We will put 35 data points for train set, 34 data points for development set and 10 for test set. This is important because we want to simulate a real production scenario where we do not know what the new data (test set) will look like.
This line graph shows that there is an upward trend. Seasonality is a bit hard to tell from this graph. There does not seem to be a pattern that occurs frequently. There are a few anomalies such as a huge spike around 1890, 1912, and 1941. There is also a dip around 1927 and a possible one after 1950.
The distribution of the water usage looks almost like a bell curve (normally distributed). There is an extra lump around 575–650. This might indicate that a transformation is needed to make it more normally distributed.

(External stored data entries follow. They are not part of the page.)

CsRbPtAs2 in Cmcm
functional: r2SCAN meta-GGA
heat of formation: -0.6 eV per atom

Cs2ReCl6 in Fm-3m
functional: DFT (PBE)
magnetic moment: 0.0 μB per atom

First-principles data

LaIr2Ge2 (I4/mmm) by r2SCAN → minimum over directions of the r2SCAN phonon-limited resistivity ρ at 300 K 9.54 μΩ-cm, ρ_max/ρ_min over crystal directions in r2SCAN 3.46, electrical resistivity due to phonon scattering at 77 K, calculated with Ziman's formula and the r2SCAN functional 3.20 μΩ-cm, phonon-limited temperature coefficient of resistivity α (r2SCAN, 300 K) 0.36 % per K, Drude momentum relaxation time at T = 300 K calculated with r²SCAN 16.0 fs, plasma energy ħω_p (r2SCAN) 4.11 eV
Ba2RhH4 (I4/mmm) by r2SCAN → minimum over directions of the r2SCAN phonon-limited resistivity ρ at 300 K 15.88 μΩ-cm, ρ_max/ρ_min over crystal directions in r2SCAN 8.13, electrical resistivity due to phonon scattering at 77 K, calculated with Ziman's formula and the r2SCAN functional 4.36 μΩ-cm, phonon-limited temperature coefficient of resistivity α (r2SCAN, 300 K) 0.386 % per K, Drude momentum relaxation time at T = 300 K calculated with r²SCAN 21.6 fs, plasma energy ħω_p (r2SCAN) 3.18 eV
LuZn2Al (Fm-3m) by r2SCAN → minimum over directions of the r2SCAN phonon-limited resistivity ρ at 300 K 18.01 μΩ-cm, ρ_max/ρ_min over crystal directions in r2SCAN 1, electrical resistivity due to phonon scattering at 77 K, calculated with Ziman's formula and the r2SCAN functional 3.56 μΩ-cm, phonon-limited temperature coefficient of resistivity α (r2SCAN, 300 K) 0.35 % per K, Drude momentum relaxation time at T = 300 K calculated with r²SCAN 13.2 fs, plasma energy ħω_p (r2SCAN) 4.54 eV
HfCu2Be3 (P6/mmm) by r2SCAN → minimum over directions of the r2SCAN phonon-limited resistivity ρ at 300 K 9.61 μΩ-cm, ρ_max/ρ_min over crystal directions in r2SCAN 2.5, electrical resistivity due to phonon scattering at 77 K, calculated with Ziman's formula and the r2SCAN functional 2.14 μΩ-cm, phonon-limited temperature coefficient of resistivity α (300 K) 0.406 % per K, Drude momentum relaxation time at T = 300 K calculated with r²SCAN 11.9 fs, plasma energy ħω_p (r2SCAN) 5.07 eV
shandite Ni3Sn2S2 by r2SCAN → minimum over directions of the r2SCAN phonon-limited resistivity ρ at 300 K 29.14 μΩ-cm
PdHg4 (Im-3m) by r2SCAN → minimum over directions of the r2SCAN phonon-limited resistivity ρ at 300 K 25.91 μΩ-cm
LiCu2Si (Fm-3m) by r2SCAN → minimum over directions of the r2SCAN phonon-limited resistivity ρ at 300 K 5.39 μΩ-cm, ρ_max/ρ_min over crystal directions in r2SCAN 1, electrical resistivity due to phonon scattering at 77 K, calculated with Ziman's formula and the r2SCAN functional 0.76 μΩ-cm, phonon-limited temperature coefficient of resistivity α (300 K) 0.38 % per K, Drude momentum relaxation time at T = 300 K calculated with r²SCAN 15.1 fs, plasma energy ħω_p (r2SCAN) 7.76 eV
ScRh3B (Pm-3m) by r2SCAN → minimum over directions of the r2SCAN phonon-limited resistivity ρ at 300 K 27.82 μΩ-cm, ρ_max/ρ_min over crystal directions in r2SCAN 1, electrical resistivity due to phonon scattering at 77 K, calculated with Ziman's formula and the r2SCAN functional 4.50 μΩ-cm, phonon-limited temperature coefficient of resistivity α (r2SCAN, 300 K) 0.365 % per K, Drude momentum relaxation time at T = 300 K calculated with r²SCAN 12.7 fs, plasma energy ħω_p (r2SCAN) 3.72 eV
Calculated properties

| Formula | Space group | System | Theory | Remark | Result |
|---|---|---|---|---|---|
| LaBiAl2O6 | Imm2 | -1.5% uniaxial strain along [100] | HSE06 | - | longest Bi–X distance (X = first-shell neighbor) 3.040 Å; mean transverse strain ε_trans 0.295 % |
| TiNiGe | P-62m | - | r2SCAN | - | E_f -0.67 eV per atom |
| Pb3SnS4 | R-3m | +2.4% biaxial strain in the (0001) plane | r2SCAN | doubtful: the gap is so narrow that the bands may be crossed or inverted | calculated energy band gap 0.13 eV |
| strontium aluminum niobate (Sr2AlNbO6) | Fm-3m | +4.5% uniaxial strain along [111], other dimensions held | HSE06 | - | calculated Eg (direct) 4.309 eV |
| K2Ca2SbAs | P4mm | - | PBEsol | - | electron band mass 0.24 m_e |
| CsCdSbCl6 | P312 | - | PET-OMat-S (machine-learned potential) | - | bulk modulus 13 GPa |
| Mg2La2Pd | I4/mmm | +3% biaxial strain in the (001) plane, other dimensions held | PBEsol | without LO-TO splitting | highest optical phonon frequency at Γ 196 cm⁻¹ |
| ordered GaP0.6Sb0.4 | R3m | - | PBEsol | without LO-TO splitting | highest optical phonon frequency at Γ 354 cm⁻¹ |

First-principles data

compound; symmetry; system; theory; remark; result
ZnCoZr; Cmcm, #63; -; DFT-PBEsol; -; lowest Γ-point phonon frequency excluding acoustic modes (imaginary reported as negative) 132.3 cm^-1
CrVB2; Amm2, #38; at 2.5 GPa; DFT (r2SCAN); -; volume per atom 8.5 Å³/atom
Cu4SSeTe2; P3m1; +3% biaxial strain in the (10-10) plane, other dimensions held; DFT-PBEsol; -; "density of states within about 0.2 eV of the Fermi energy 0.757 states/eV per atom; energy relative to the unstrained structure 18.41 meV per atom; mean in-plane stress σ∥ (positive = tensile) 4.318 GPa"
zinc-blende CdS; F-43m; +0.5% uniaxial strain along [001]; Stillinger-Weber (force field); -; "energy relative to the unstrained structure 0.172 meV per atom; uniaxial stress (tension positive) 0.444 GPa"
CrB-type YGe; Cmcm, #63; -0.8% biaxial strain in the (001) plane; DFT-PBEsol; -; volume per atom 21.8 Å³/atom
ReNbSeTe3; P3m1, #156; -; rVV10; -; "C33 64.34 GPa; C44 13.50 GPa; Hill-averaged Poisson ratio 0.298"
InAl3P2Sb2; Cm; +0.75% shear strain between [010] and [001]; SevenNet-0 (machine-learned potential); -; "energy relative to the unstrained structure 0.080 meV per atom; shear stress σs 0.130 GPa"
WInO4; C2/m; -; DFT (LDA); doubtful: it includes the strain energy of another functional's geometry; formation energy from the elements -2.21 eV per atom
Al3Cu2; P-3m1, #164; +2% uniaxial strain along [11-20], other dimensions held; hybrid DFT (HSE06); -; computed Eg 0.00 eV
VRu4HfN6; P3m1, #156; -; DFT (LDA); -; computed Eg 0.00 eV
CuW4; I4/m, #87; -; MS-PBEl; doubtful: it includes the strain energy of another functional's geometry; formation energy from the elements 0.31 eV per atom
Al3InN3Sb; Pm, #6; -; DFT-PBEsol; -; volume per atom 15.4 Å³/atom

The box plot shows the distribution of water usage grouped together by decade (the first box plot shows data from 1885–1895, the second one shows data from 1895–1905, etc.). Based on this graph, we can see that the median water usage (the green line in the box) shows an upward trend but it is not a linear one. Also the variability (height of the boxes) of the usage is high during the 1915 and 1945 decade. There are some outliers (represented by the empty circles) in the first two decades. Last but not least, the 1935 decade seems to have a lower average consumption than expected. It didn’t follow the trend of going up from last decade.
Augmented Dickey-Fuller Statistic
Before modeling we need to make sure the time series is stationary (check out why). One way to check for stationarity is to apply an Augmented Dickey-Fuller (ADF) Test. This is a hypothesis test where the null hypothesis states that the time series is not stationary and the alternative hypothesis states that it is stationary.
Running the ADF test on the time series gives us the result below:
The ADF statistic is ~ -2.267 which is bigger than the 5% critical value of -2.906. This means that we failed to reject the null hypothesis. Therefore the time series is NOT stationary and that we need to apply differencing.
Differencing is when we subtract a value from the previous value. This is a useful technique because it takes away some of the trend and seasonality of the time series.
Just for fun, we can run another ADF test after differencing. Our new ADF statistic (after differencing) is -6.127. This is a lot smaller than the 5% critical value. It is even smaller than the 1% critical value of -3.534. We can now reject the null hypothesis which means that the time series after differencing is stationary.
The next analysis to do is to run an Autocorrelation Function (ACF) and a Partial Autocorrelation Function (PACF) on the time series. The ACF is used to check how strong the relationship is between a value and its values in previous time steps. The ACF plot shows the relationship between the a value and its values from the previous 20 lags or time-steps.The blue highlight shows the 95% confidence interval. If the values are outside of the blue, then those lagged values are more significant. In this case there are 4 lags that are significant excluding the first one. The first one is itself so of course the relationship will be very significant. The next plot is the PACF. This plot summarizes the relationship between a value and its previous value with any correlations removed.
Now that we did our data analysis, we can start modeling. The most popular model used for time series is ARIMA. It is an acronym for AutoRegressive Integrated Moving Average. To run this model is very simple. The main parameters in ARIMA are p, d, q. The p is the number of lag observations. The d is the number of times that the data is differenced. The q is the size of the moving average window.
How do we know what those values are? Well we already did that. The analysis we did above determines the values of p, d, q. The p is determined by the ACF plot, the d is determined using the ADF statistic, and the q can be determined by the PACF plot. Based on our analysis above, p=4, d=1, q=1. These are not the final values of p,d,q, but it gives us a good place to start. We plug in those values in the ARIMA model and apply a walk-forward method to forecast the next value.
And that is just the baseline for an ARIMA. There are few more things we can do to improve the model such as power transforming the time series, applying grid search to find the optimal values for the ARIMA model (p,d,q) and applying a bias correction to our forecast. The code in GitHub takes us through these steps.